- [TASK REQUIREMENTS]: Below are records; please set down exactly the lines from the first through the one containing "volume 22.3 Å³/atom".

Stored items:
BEGIN

First-principles data

* niobium disilicide (NbSi2) [P21/m]: GGA-PBEsol atomic volume 14.7 Å³/atom [experimental value: NbSi2 (P6222): volume 14.60 Å³/atom (diffraction)]
* PbV2 [I4/mmm]: vdW-DF3-opt1 atomic volume 16.3 Å³/atom
* Au2SnSTe2 [P3m1]: HSE06 hybrid DFT atomic volume 23.7 Å³/atom
* RbO2Cl [C2/c]: GGA-PBEsol atomic volume 23.8 Å³/atom
* In3CdBa [I-4m2], uniaxial strain ε = +1% along [100]: HISS atomic volume 29.4 Å³/atom
* CaNa2GeCl6 [R3], biaxial ε∥ = -0.75%, (0001) plane: vdW-DF-C09 atomic volume 24.8 Å³/atom
* Hf3WS8 [P-6m2]: r²SCAN+D3(BJ) atomic volume 21.0 Å³/atom
* ordered CsK0.5Rb0.5O2Cl [Cm]: MACE-MPA-0 (machine-learned potential) atomic volume 30.1 Å³/atom
* In2CuPSe2 [I-4m2], P = 8 GPa: SCAN+rVV10 atomic volume 22.3 Å³/atom
* Co5Cr [Cmmm]: r2SCAN meta-GGA (remark: doubtful) atomic volume 11.1 Å³/atom
* Ca4Ni3PtGa2 [Cm]: GGA-PBEsol atomic volume 19.2 Å³/atom
* Ba2SrAs2 [P-3m1], -1.5% biaxial strain in the (0001) plane: HSE06 hybrid DFT atomic volume 36.2 Å³/atom
* ordered PbGe0.75Sn0.25 [P3m1]: HSE06 hybrid DFT atomic volume 33.4 Å³/atom
* ordered K0.5Rb1.5Sr2BiAs [Imm2]: GGA-PBEsol atomic volume 42.2 Å³/atom
* ordered Hg0.5Zn0.5GeBi2 [I-4]: HSE06 hybrid DFT atomic volume 33.3 Å³/atom
* GaInNAs [R3m]: MACE-MPA-0 (machine-learned potential) atomic volume 19.5 Å³/atom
Computed values

compound & symmetry & theory & remark & Debye temperature from elastic constants [K] \\
\hline
NiFe$_{5}$Hf$_{6}$ & Immm & GGA-PBEsol & - & 312.9 \\
Ru$_{2}$Y$_{4}$Mg$_{3}$ & P2/m & GGA-PBEsol & - & 246.9 \\
InAgAuY & Imm2 & r²SCAN & - & 189.8 \\
Al$_{4}$Ca$_{3}$SrO$_{10}$ & P1 & rigid-ion Morse (force field) & - & 580.7 \\
Sn2PbCdTe4 & Cmmm & GGA-PBEsol & - & 186.4 \\
Na3CrSiCO7 & P21/m & GGA-PBEsol & - & 489.8 \\
ZnMnF$_{4}$ & P2$_{1}$/c & GGA-PBEsol & not the ground state & 385.9 \\
Pd$_{5}$NiCo$_{6}$Fe$_{3}$ & Cm & MACE-MPA-0 (machine-learned potential) & - & 387.1 \\
In$_{2}$Ti$_{3}$Se$_{6}$ & C2/m & GGA-PBEsol & - & 258.0 \\
Ga$_{2}$TeSe$_{4}$ & I4/m & PBEsol+D3(BJ) & - & 243.0 \\
TaSc$_{4}$P$_{4}$N & Immm & MACE-MPA-0 (machine-learned potential) & - & 527.1 \\
Al$_{2}$InBP$_{4}$ & Amm2 & GGA-PBEsol & - & 472.4 \\
TiNbMo4 & Cmmm & GGA-PBEsol & - & 443.2 \\
WNb$_{11}$ & Immm & GGA-PBEsol & - & 240.5 \\
Nb₂WTiO₈ & Cmmm & GGA-PBEsol & - & 571.6 \\
Pd$_{2}$FeS$_{2}$ & Ibam & PET-OMat-S (machine-learned potential) & - & 292.2 \\
In$_{2}$AlPdRhPtZr$_{3}$ & Pm & r²SCAN & - & 339.8 \\
In5As2Sb3 & Imm2 & MACE-MPA-0 (machine-learned potential) & - & 187.9 \\
Sr₂AsBr & I4₁/amd & SOGGA & - & 231.0 \\
TaW5Mo & Fmm2 & GGA-PBEsol & - & 361.7 \\
NiPtZr$_{2}$ & Pmn2$_{1}$ & r²SCAN & - & 261.9 \\
Al$_{2}$Si$_{2}$S$_{5}$O & Cm & HSE & - & 555.7 \\
Ru3Ga2Al & Cmmm & GGA-PBEsol & - & 467.8 \\
Ti$_{3}$Hf$_{2}$Ge$_{4}$ & P2$_{1}$/c & GGA-PBEsol & - & 423.9 \\
Cs2TeCl4Br2 & I4/mmm & GGA-PBEsol & - & 130.0 \\
VTi$_{3}$C$_{3}$ & Cmcm & GGA-PBEsol & - & 779.0 \\
GaFeV$_{2}$ & Ama2 & GGA-PBEsol & - & 537.0 \\
Ga$_{2}$In$_{3}$AsSb$_{4}$ & Imm2 & GGA-PBEsol & - & 220.7 \\
PbCs$_{2}$Cl$_{2}$Br$_{2}$ & I4/mmm & GGA-PBEsol & - & 124.9 \\
SnCa$_{2}$Ba & Cmcm & GGA-PBEsol & - & 183.2 \\
InCs$_{2}$Br$_{3}$Cl$_{2}$ & Cm & r²SCAN & - & 104.4 \\
Ga$_{2}$CuSc & Cmcm & GGA-PBEsol & - & 400.5 \\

Simulation summary

orthorhombic RuNi2Si6 [Immm], (0 0 1) facet, 11.6 Å slab
functional: DFT-PBEsol
surface energy γ: 1.9 J m⁻²

AgHf2N3 [R-3m], (11-20) surface, 4.9 Å film
functional: PET-OMAD-S (machine-learned potential)
surface energy γ: 2.2 J m⁻²

trigonal B2AlAsSb2 [P3m1], (11-20) facet, 3.8 Å slab
functional: DFT-r2SCAN
remark: doubtful: it includes the strain energy of another functional's geometry
surface energy γ: 0.8 J m⁻²

tetragonal ZrVSi [P4/nmm], (1 0 0) facet, 11.1 Å slab
functional: PET-OMat-S (machine-learned potential)
surface energy γ: 2.4 J m⁻²

CdI2-type rhodium ditelluride, (10-10) facet, 6.8 Å slab
functional: DFT-PBE
remark: doubtful: it includes the strain energy of another functional's geometry
surface energy γ: 0.6 J m⁻²

hexagonal MoSiC2 [P6_3mc], (11-20) facet, 6.1 Å slab
functional: DFT (LDA)
surface energy γ: 2.2 J m⁻²

alpha-germanium(II) telluride [R3m], (11-20) facet, 12.5 Å slab
functional: MACE-MPA-0 (machine-learned potential)
surface energy γ: 0.3 J m⁻²

monoclinic InAlB2Sb4 [Cm], (0 1 0) facet, 6.1 Å slab
functional: DFT-PBEsol
surface energy γ: 0.3 J m⁻²

rhombohedral Li4CdP2 [R-3m], (11-20) facet, 6.6 Å slab
functional: DFT-PBE
surface energy γ: 0.5 J m⁻²

rhombohedral Hf3N2 [R3m], (11-20) facet, 6.4 Å slab
functional: SevenNet-0 (machine-learned potential)
surface energy γ: 1.5 J m⁻²

trigonal MgCdZnO3 [P3m1], (11-20) facet, 9.3 Å slab
functional: DFT-PBEsol
surface energy γ: 1.5 J m⁻²

hexagonal HfNbC2 [P-6m2], (11-20) facet, 4.8 Å slab
functional: DFT-PBEsol
surface energy γ: 3.6 J m⁻²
| compound | symmetry | case | theory | remark | result | experiment |
|---|---|---|---|---|---|---|
| Hf₂BTe MAX phase | - | - | r2SCAN+rVV10 | - | shear modulus 96 GPa; Young's modulus 232 GPa | - |
| BaPtSi₃ | I4mm | - | r2SCAN | - | bulk modulus 96 GPa | - |
| CdPb | I4₁md | - | r2SCAN, from the optical spectrum | - | plasma energy of the free electrons 6.66 eV | - |
| rock-salt GaAs | Fm-3m | - | r2SCAN | - | net moment 0.00 μB/atom | - |
| Heusler Co₂TiSn | - | double counting: fixed, bands: pbesol, kelvin: 600 | PBEsol+DMFT at 600 K with a fixed double counting | - | resistivity's change with a tenth of the assumed scattering rate 27 %; paramagnet's power factor at 600 K by DMFT 7.0 μW/(cm K²); paramagnet's electronic thermal conductivity at 600 K by DMFT 7.1 W/(m K) | - |
| WMoS4 | P-6m2 | temperature: 300 | r2SCAN+rVV10 | - | lattice thermal conductivity in its best direction at 300 K by the Boltzmann equation in r2SCAN 144.68 W/(m K); mean lattice thermal conductivity with one isotope of each element at 300 K by the Boltzmann equation in r2SCAN 123.93 W/(m K); share of the heat-carrying phonons' scattering that is by four-phonon collisions at 300 K by the Boltzmann equation in r2SCAN 3.1 %; free path beyond which half of the heat is carried at 300 K by the Boltzmann equation in r2SCAN 275.7 nm; lattice thermal conductivity along a at 300 K by the Boltzmann equation in r2SCAN 144.68 W/(m K); lattice thermal conductivity along b at 300 K by the Boltzmann equation in r2SCAN 144.68 W/(m K) | - |
| hexagonal close-packed Zr(21-30) surface | - | - | r2SCAN+D4 | - | surface energy 1.88 J/m2 | Zr (α (hcp), P63/mmc): mean surface energy 1.9 J/m² |
| AgPa3O2N4 | R-3m | - | r2SCAN | - | shear modulus 49 GPa; Young's modulus 135 GPa | - |
| Rb3Ba4AgHf2Zr2Nb4O24 | Cmm2 | - | r2SCAN | - | lattice thermal conductivity in its best direction at 300 K by the Boltzmann equation in r2SCAN 3.01 W/(m K) | - |
| Mo2CF2 | P-3m1 | (0001) surface | r2SCAN+D4 | - | ionization energy 5.17 eV | - |
| LiSnMoF₆ | P-31c | - | r2SCAN+U | the magnetic order is undecided | net moment 0.33 μB/atom | - |
| Li₂Ba₃Zr(PO₄)₄ | P3 | - | r2SCAN | - | theoretical band gap 4.11 eV | - |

{"formula": "Li2Ru2Ge2B", "sg": "I4/mmm, no. 139", "xc": "DFT (r2SCAN)", "net magnetic moment μ [μB per atom]": 0.00}
{"formula": "CuHgPCl", "sg": "P2_1/c, no. 14", "xc": "r²SCAN+rVV10", "ρ_calc [g/cm3]": 6.31, "energy relative to competing phases [meV per atom]": 65, "cohesive energy of the solid [eV/atom]": 2.81}
{"formula": "RuSi3", "sg": "Cmce, no. 64", "xc": "DFT (r2SCAN)", "ΔEf [eV/atom]": -0.18}
{"formula": "Tb2MgS4", "sg": "Fd-3m, no. 227", "xc": "DFT (r2SCAN)", "V/N [Å³/atom]": 24.9}
{"formula": "(001) CoFe4B12N12Se3S2 surface", "sg": "C2/m, no. 12", "xc": "DFT (r2SCAN)", "surface formation energy [J m⁻²]": 0.06}
{"formula": "ScZr4Ti3Fe16", "sg": "P-43m, no. 215", "xc": "DFT (r2SCAN)", "ΔEf [eV/atom]": -0.21}
{"formula": "Be2AlPN4", "sg": "I-42m", "xc": "G0W0 with the Bethe-Salpeter equation (from r²SCAN)", "lowest G₀W₀-BSE excitation energy at Q = 0 [eV]": 5.54, "calculated exciton binding energy Eb accounted for in the optical band gap [eV]": 0.26}
{"formula": "Au6AlSi", "sg": "P2/c, no. 13", "xc": "DFT (r2SCAN)", "ΔEf [eV/atom]": -0.09}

When Nb4V3WAl4 [#10] is calculated with SCAN (remark: doubtful: it includes the strain energy of another functional's geometry), the energy of mixing from NbVAl and NbWAl in the Imma structure is -8.209 meV/atom.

First-principles data

Within SCAN, Ga1 O4 Tl1 Zn1 in No. 160 is found to have a hole effective mass (harmonic mean over directions) of 0.842 m₀.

First-principles data

Crystal  Space group  Case  Theory  Remark  Result
BiSc₃S₆  P2₁/m  Bi-site Mo  the study of a defect in HSE06 (with r2SCAN's lattice and size correction)  -  defect's donor level by HSE06, below the conduction-band bottom 1.71 eV; defect's acceptor level by HSE06, above the valence-band top 2.01 eV; defect's deepest level by HSE06, from the nearer band edge 0.69 eV
Cd₂SnSiAs₄  I-4  Si-site W  the study of a defect in HSE06 (with r2SCAN+rVV10's lattice and size correction)  -  defect's donor level by HSE06, below the conduction-band bottom 0.35 eV; defect's deepest level by HSE06, from the nearer band edge 0.35 eV
In4Sb3As  P-43m  interstitial Ga  a hydrogen-like model (on r2SCAN+rVV10's band mass)  a hydrogen-like estimate  defect's donor level by HSE06, below the conduction-band bottom 0.00 eV; defect's deepest level by HSE06, from the nearer band edge 0.00 eV
chalcopyrite MgSiAs₂  I-42d  Mg-site In  a hydrogen-like model (on r2SCAN's band mass)  a hydrogen-like estimate  defect's donor level by HSE06, below the conduction-band bottom 0.04 eV; defect's deepest level by HSE06, from the nearer band edge 0.04 eV
HfTi3O8  P2/c  V on Ti's site  the study of a defect in HSE06 (in r2SCAN's lattice)  -  defect's donor level by HSE06, below the conduction-band bottom 2.43 eV; defect's acceptor level by HSE06, above the valence-band top 2.77 eV; defect's deepest level by HSE06, from the nearer band edge 2.06 eV
ScGa₇N₈  Cm  Ga-site Mo  the study of a defect in HSE06 (with r2SCAN's lattice and size correction)  -  defect's donor level by HSE06, below the conduction-band bottom 0.07 eV; defect's deepest level by HSE06, from the nearer band edge 1.68 eV
Cu₂GaAlTe₄  I-4  Te-on-Ga antisite defect  the study of a defect in HSE06 (with r2SCAN+rVV10's lattice and size correction)  -  defect's donor level by HSE06, below the conduction-band bottom 1.22 eV; defect's acceptor level by HSE06, above the valence-band top 0.71 eV; defect's deepest level by HSE06, from the nearer band edge 0.71 eV
zinc blende GaAs  -  As-site S  a hydrogen-like model (on r2SCAN's band mass)  a hydrogen-like estimate  defect's donor level by HSE06, below the conduction-band bottom 0.01 eV; defect's deepest level by HSE06, from the nearer band edge 0.01 eV
Sc₂TiO₅  Cmc2₁  vacancy on the Ti sublattice  the study of a defect in HSE06 (with r2SCAN's lattice and size correction)  -  defect's donor level by HSE06, below the conduction-band bottom 3.70 eV; defect's acceptor level by HSE06, above the valence-band top 1.73 eV; defect's deepest level by HSE06, from the nearer band edge 2.41 eV
cubic As₄O₆  -  As-site Ge  the study of a defect in HSE06 (with r2SCAN+rVV10's lattice and size correction)  -  defect's donor level by HSE06, below the conduction-band bottom 4.69 eV; defect's acceptor level by HSE06, above the valence-band top 2.57 eV; defect's deepest level by HSE06, from the nearer band edge 2.57 eV
MgZn₂Se₃  Cc  Zn-site B  a hydrogen-like model (on r2SCAN's band mass)  a hydrogen-like estimate  defect's donor level by HSE06, below the conduction-band bottom 0.03 eV; defect's deepest level by HSE06, from the nearer band edge 0.03 eV
In₈SbAs₇  F-43m  As-site Se  a hydrogen-like model (on r2SCAN+rVV10's band mass)  a hydrogen-like estimate  defect's donor level by HSE06, below the conduction-band bottom 0.00 eV; defect's deepest level by HSE06, from the nearer band edge 0.00 eV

First-principles data

| compound | space group | method | remark | highest zone-center phonon [cm-1] |
|---|---|---|---|---|
| S₅TaV | P2/m | PET-MAD-S 1.6 (machine-learned potential) | without LO-TO splitting | 467 |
First-principles data

Calculations on Ag$_8$Te in I4/mmm with r²SCAN yield an interband ε2 (0.5 eV) of 57, an interband ε2 (0.75 eV) of 41, an interband ε2 (1 eV) of 44, an interband ε2 (1.25 eV) of 37, an interband ε2 (1.5 eV) of 27 and an interband ε2 (2 eV) of 14.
DFT results

Compound	Space group	Case	Method	Result	experiment
orthorhombic AgCs3F4	Immm	-	r2SCAN meta-GGA	unit-cell edge length a 4.047 Å; unit-cell parameter b 6.904 Å; length of lattice vector c 13.88 Å; ρ 4.986 g/cm3; mean nearest-neighbor separation 2.581 Å; average bond length from Cs to its 6 closest atoms 3.016 Å	-
moganite (O2Si)	C2/c	-	r2SCAN meta-GGA	unit-cell edge length a 13.79 Å; unit-cell parameter b 4.867 Å; length of lattice vector c 8.713 Å; ρ 2.629 g/cm3; mean nearest-neighbor separation 1.612 Å; β (conventional cell) 128.9 degrees	O2Si (hexagonal): density = 2650 kg/m³ (298 K)
trigonal BaO6Ta2	P-31m	+3% biaxial strain in the (11-20) plane	r2SCAN meta-GGA	unit-cell edge length a 5.441 Å; length of lattice vector c 5.853 Å; ρ 6.777 g/cm3; mean nearest-neighbor separation 2.072 Å; d_min(Ta–first shell) 1.977 Å; longest Ta bond length in the first coordination shell 2.003 Å	unstrained BaO6Ta2 (hexagonal, P6/mmm): density = 7.65 g/cm³ (experimental density)
orthorhombic Cr3Ir2PtZr6	Cmmm	-	r2SCAN meta-GGA	unit-cell edge length a 4.658 Å; unit-cell parameter b 13.97 Å; length of lattice vector c 6.532 Å; ρ 10.02 g/cm3; mean nearest-neighbor separation 2.829 Å	-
Computed values

r2SCAN+rVV10 with HSE06 band edges predicts that a Zn interstitial defect (Zn<sub>i</sub>) in alpha-arsenic telluride (space group C2/m) (remark: a lower state may be missing; spin-orbit coupling matters here, and is left out; this method missed its lab check) has a transition level above valence band (+2/0) of 0.39 eV and a transition level below conduction band (+2/0) of 0.37 eV.
r2SCAN+rVV10 gives a surface N atom (bonded to 2 H and Ga; accepting 2 H bonds from N, donating an H bond to N; level with the surface's top heavy atom; one of 6 alike) of GaN(10-10) with 1 ML of NH<sub>2</sub> on Ga and 1 ML of H on N (1 ML = one per top-layer atom of that element) a shortest bond length N-H of 1.01 Å, a longest bond length N-H of 1.02 Å, a bond length N-Ga of 1.89 Å, a shortest hydrogen-bond length from H to its acceptor (accepted from N) of 2.25 Å and a hydrogen-bond length from H to its acceptor (donated to N) of 2.25 Å.
transition-state theory on HSE06-D3(BJ)//r2SCAN+rVV10 predicts that the reaction O-H* + HfCl4 → O-HfCl3* + HCl at a full inhibitor layer of (dimethylamino)trimethylsilane (bound by SiMe3(NMe2) + H* → SiC3H9* + C2H7N; 3.4 per nm²) on a-InGaZnO<sub>4</sub> (6.9 OH/nm²) (1.16 nm² cell, gas at 10 Pa) (remark: not checked against measurements; a product has no bond to the surface, and might desorb; a surface atom is drawn up, over an unknown barrier; from a constrained structure, not a true saddle; one patch of a glass that a learned potential made; the slab has a lower form; the true top may be higher; with estimated vibrations) has a log10 of the net rate per site in s⁻¹, ignoring competing reactions (150 °C) of -15.9, a log10 of the net rate per site in s⁻¹, ignoring competing reactions (250 °C) of -13.2 and a log10 of the net rate per site in s⁻¹, ignoring competing reactions (350 °C) of -11.4.
ωB97X-D3(BJ) predicts that the post-reactive complex for Al(CH<sub>3</sub>)<sub>2</sub>Cl + SiH<sub>4</sub> → Al(SiH<sub>3</sub>)(CH<sub>3</sub>)<sub>2</sub> + HCl (silylation, gas phase) (singlet) has an entropy at 298 K and 1 bar relative to the separated reactants of -110.3 J/(mol K) and a total Hirshfeld charge on the first reactant's atoms of 0.03 e.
Simulation summary

- VCuPd2 (F222, orthorhombic): MACE-MPA-0 (machine-learned potential) (remark: doubtful: the cell and its end members may not have kept one structure) energy of mixing from VPd3 and VCu3 in the I4/mmm structure -37.45 meV/atom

First-principles data

scheelite LuPO₄, (001)-oriented surface, 5.5 Å film by r²SCAN → ionization potential 7.58 eV
2H-CuAlO₂ (P6₃/mmc), Ti atom occupying an Al lattice site, 1 in 18 by r2SCAN+rVV10 (remark: doubtful: the run may have ended in a false, metastable or unconverged electronic or spin state) → calculated widest gap near the Fermi level 1.792 eV, calculated gap between filled and empty levels 0.000 eV
AlB₅N₆ (P6̄2m) by GW (G₀W₀@r2SCAN) → calculated band gap 5.61 eV
AgAlTe2 (I-42d) by HSE → calculated widest gap near the Fermi level 2.086 eV, calculated gap between filled and empty levels 2.086 eV [experiment: band gap 2.27 eV (300 K, room-temperature measurement quoted from Tell et al.)]
Sc₂BiO (P4/nmm), neutral vacancy on the Sc sublattice (10-fold site), 32-atom cell by r2SCAN+D3(BJ)-ATM → density of states within about 0.4 eV of the Fermi level 0.394 states/eV per atom
ScHf₅C₆, (010)-oriented slab, about 10 Å thick ({110} on the underlying cubic axes) by SCAN+rVV10 → work function 3.81 eV
Zr (Fm3̄m), (110)-oriented surface, 14.2 Å film by r2SCAN+rVV10 → work function 3.28 eV [experiment: Zr (P63/mmc): work function 3.9 eV (thermionic emission)]
YSc₅Ga₂N₈ (Cm), neutral vacancy on the N sublattice (site 8 of 8), 48-atom cell, from the pure elements by GGA-PBEsol → formation energy 3.74 eV
rhombohedral LaAlO3 (R-3c), Ti substituting for La, 1 in 8 by r²SCAN → net spin moment of the cell 1 μB
CdHg₄STe₄ (Imm2), (100)-oriented surface, 9.0 Å film by r²SCAN → ionization potential 5.32 eV
Pb₆S₂Se₃Te (Pm), Ag atom occupying a Pb lattice site (site 5 of 6), 1 in 12 by r²SCAN → substitution energy 1.73 eV
CsAu₃S₂ (P3̄m1), neutral Au on the S site, 36-atom cell by DFT-LDA → calculated widest gap near the Fermi level 1.259 eV, calculated gap between filled and empty levels 0.000 eV
La₄SbAs₂Te (P2/m), neutral vacancy on the Sb sublattice, 32-atom cell by r²SCAN → density of states within about 0.4 eV of the Fermi level 0.435 states/eV per atom
ZrTi3Pt4Pd8 (I4/mmm) by HISS (remark: doubtful: the average over energy may be far from the value at the Fermi level itself, and can even change the other way) → density of states within about 0.4 eV of the Fermi level 0.275 states/eV per atom
Ti4Ni7Ge6 (Im-3m) by r²SCAN → lattice constant a 7.663 Å
Mg2SeTe (R-3m), (10-10) surface, 10.4 Å film by r²SCAN → ionization potential 4.48 eV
Simulation summary

| Compound | Symmetry | Case | Method | Remark | Result | experimental value |
|---|---|---|---|---|---|---|
| Ge3SeTe2 | P3m1, no. 156 | - | r²SCAN | without LO-TO splitting | ω_max(Γ) 194 cm-1 | - |
| Rb2CaMgSb2 | P-4m2, no. 115 | - | HSE06 | - | computed bandgap energy 1.77 eV | - |
| LaCu2Al3 | P6/mmm, no. 191 | - | LDA | - | density of states within about 0.2 eV of the Fermi energy 0.312 states/eV per atom | - |
| AgIn4Sb | C2/m | - | HISS+SOC | - | density of states within about 0.2 eV of the Fermi energy 0.372 states/eV per atom | - |
| Hf2PbC | P63/mmc | -1.5% biaxial strain in the (0001) plane | HSE06 | - | density of states within about 0.2 eV of the Fermi energy 0.342 states/eV per atom; strain energy Es 8.270 meV per atom; avg. in-plane stress (+ = tension) -4.967 GPa | - |
| In5GaP4Sb2 | C222, no. 21 | - | r²SCAN | - | a-axis lattice constant 6.042 angstrom; b 18.13 angstrom; lattice parameter c 6.043 angstrom; crystal density 5.073 g cm⁻³; mean distance to the closest neighbouring atom 2.548 angstrom; P–neighbour distance averaged over the 4 closest atoms 2.548 angstrom | - |
| Fe2RuIn3 | P4/mmm, no. 123 | - | HSE06 | doubtful | volume per atom 17.2 Å3/atom | - |
| SiBiSe3 | P-31m | - | HSE06+D3(BJ) | - | heat of formation -0.46 eV/atom | - |
| CuS | P6_3mc, no. 186 | - | r²SCAN | - | lowest optical phonon frequency at Γ (imaginary shown as negative) 25.25 cm-1 | - |
| La2RuPd | Amm2, no. 38 | - | r2SCAN+D3(BJ) | - | density of states within about 0.2 eV of the Fermi energy 0.443 states/eV per atom; mean magnitude of the group velocity on the Fermi surface 4.126 10⁵ m/s | - |
| WCoIrRh | I-4m2, no. 119 | - | PET-OMat-S (machine-learned potential) | - | GH 147.3 GPa; polycrystalline Young's modulus (Hill) 372.8 GPa; elastic constant C11 382.3 GPa; elastic constant C12 186.7 GPa; elastic constant C13 205.2 GPa; elastic constant C33 431.9 GPa | - |
| BaTiF6 | R-3m | -1.2% uniaxial strain along [11-20] | r²SCAN | - | a-axis lattice constant 7.414 angstrom; lattice parameter c 7.235 angstrom; crystal density 4.365 g cm⁻³; mean distance to the closest neighbouring atom 1.980 angstrom; smallest first-neighbour distance of titanium 1.869 angstrom; maximum first-shell bond length around titanium 1.871 angstrom | unstrained BaTiF6 (R-3m): a = 7.368, c = 7.252 Å (single crystal, single-crystal X-ray diffraction) |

Calculated properties

Formula	Functional	Remark	ETS − EIS, with the reactants adsorbed separately as the initial state [eV]
reaction Ru(Cp)* + O* → Ru* + cyclo[CH(O)CHCHCHCH]* on Ru(10-11)	rev-vdW-DF2	this method missed its lab check; the path may rise further; a lower path, on which other bonds change too, may exist; only an estimate, as no saddle converged	2.49
surface reaction CH2CCCHCHCH(ads) + O(ads) → CH2CCCHCHC(ads) + OH(ads) on Rh(211)	r²SCAN+rVV10//rev-vdW-DF2	the same calculation in rev-vdW-DF2 missed its lab check; the slab's lower magnetic state isn't used	1.17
| Compound | Space group | Case | Theory | Remark | Electronic density of states near the Fermi level (within about 0.4 eV) [states/eV per atom] |
|---|---|---|---|---|---|
| Ba2LaCu3O7 | Pmmm | at 10 GPa | PBEsol | - | 0.319 |
| monoclinic Ru₃RhCo₂Al₆ | Cm | -3.6% (001) biaxial strain | PBEsol | doubtful | 0.445 |
| WMo2VS8 | Imm2 | - | r2SCAN+D3(BJ) | - | 0.216 |
| orthorhombic MoW₂S₉ | Cmmm | - | WC | - | 0.615 |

With ωB97M-V//ωB97X-D3(BJ), we obtain for electron-impact cracking of Si(SiH3)Cl2 gas to SiCl2⁺ + SiH3 + 2e⁻ (remark: not checked against measurements) a thermochemical threshold energy at 0 K of 11.03 eV.
Calculations on e + WO2F → O + WOF+ + 2e (dissociative ionization, gas phase) with B2GP-PLYP-D3(BJ)//ωB97X-D3(BJ) (remark: not checked against measurements) yield a thermochemical threshold energy at 0 K of 16.00 eV.
With B2GP-PLYP-D3(BJ)//ωB97X-D3(BJ), we obtain for the electron-induced ion-pair dissociation of gaseous TeH(CF3) into CF3⁺ and TeH⁻ (remark: not checked against measurements) a thermochemical threshold energy at 0 K of 9.21 eV.
With B2GP-PLYP-D3(BJ)//ωB97X-D3(BJ), we obtain for the gas-phase ion-pair formation e⁻ + MgBr(NH2) → MgBr⁺ + NH2⁻ + e⁻ (remark: not checked against measurements) a thermochemical threshold energy at 0 K of 10.46 eV.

rev-vdW-DF2 gives the elementary step PtO(acac)* → O* + Pt(acac)* over Pt(111) (acac: acetylacetonate) a Pt-O distance in the transition state (breaking bond) of 2.38 Å, a magnitude of the transition state's imaginary frequency (rigid slab) of 242 cm-1, a net Bader charge on the adsorbate in the transition state of -0.40 e and a zero-point correction to the forward barrier of -0.01 eV.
1. trigonal Ge2SbAlSe5 (P3m1), ultrathin sheet, layer count 1: r2SCAN (remark: doubtful) VBM depth below vacuum 5.80 eV
2. rhombohedral ordered Hf0.2Ti0.8N (R-3m), neutral antisite titanium on the hafnium sublattice (Ti_Hf), 40 atoms per supercell, pure elements as reference: r2SCAN (remark: doubtful) formation enthalpy -0.33 eV
3. Mg2ZnSi3N6 (Cm), (010) surface, 9.2 Å film: PW91 (remark: doubtful: it includes the strain energy of another functional's geometry) specific surface energy 0.97 J/m²
4. body-centered tetragonal In, (001)-oriented surface, 20.2 Å slab: WC (remark: doubtful: it includes the strain energy of another functional's geometry) specific surface energy 0.49 J/m² [observed: In (I4/mmm): mean surface energy = 0.674 J/m² (high temperature, near melting point)]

END

- [EXERCISE RESULT]:
First-principles data

* niobium disilicide (NbSi2) [P21/m]: GGA-PBEsol atomic volume 14.7 Å³/atom [experimental value: NbSi2 (P6222): volume 14.60 Å³/atom (diffraction)]
* PbV2 [I4/mmm]: vdW-DF3-opt1 atomic volume 16.3 Å³/atom
* Au2SnSTe2 [P3m1]: HSE06 hybrid DFT atomic volume 23.7 Å³/atom
* RbO2Cl [C2/c]: GGA-PBEsol atomic volume 23.8 Å³/atom
* In3CdBa [I-4m2], uniaxial strain ε = +1% along [100]: HISS atomic volume 29.4 Å³/atom
* CaNa2GeCl6 [R3], biaxial ε∥ = -0.75%, (0001) plane: vdW-DF-C09 atomic volume 24.8 Å³/atom
* Hf3WS8 [P-6m2]: r²SCAN+D3(BJ) atomic volume 21.0 Å³/atom
* ordered CsK0.5Rb0.5O2Cl [Cm]: MACE-MPA-0 (machine-learned potential) atomic volume 30.1 Å³/atom
* In2CuPSe2 [I-4m2], P = 8 GPa: SCAN+rVV10 atomic volume 22.3 Å³/atom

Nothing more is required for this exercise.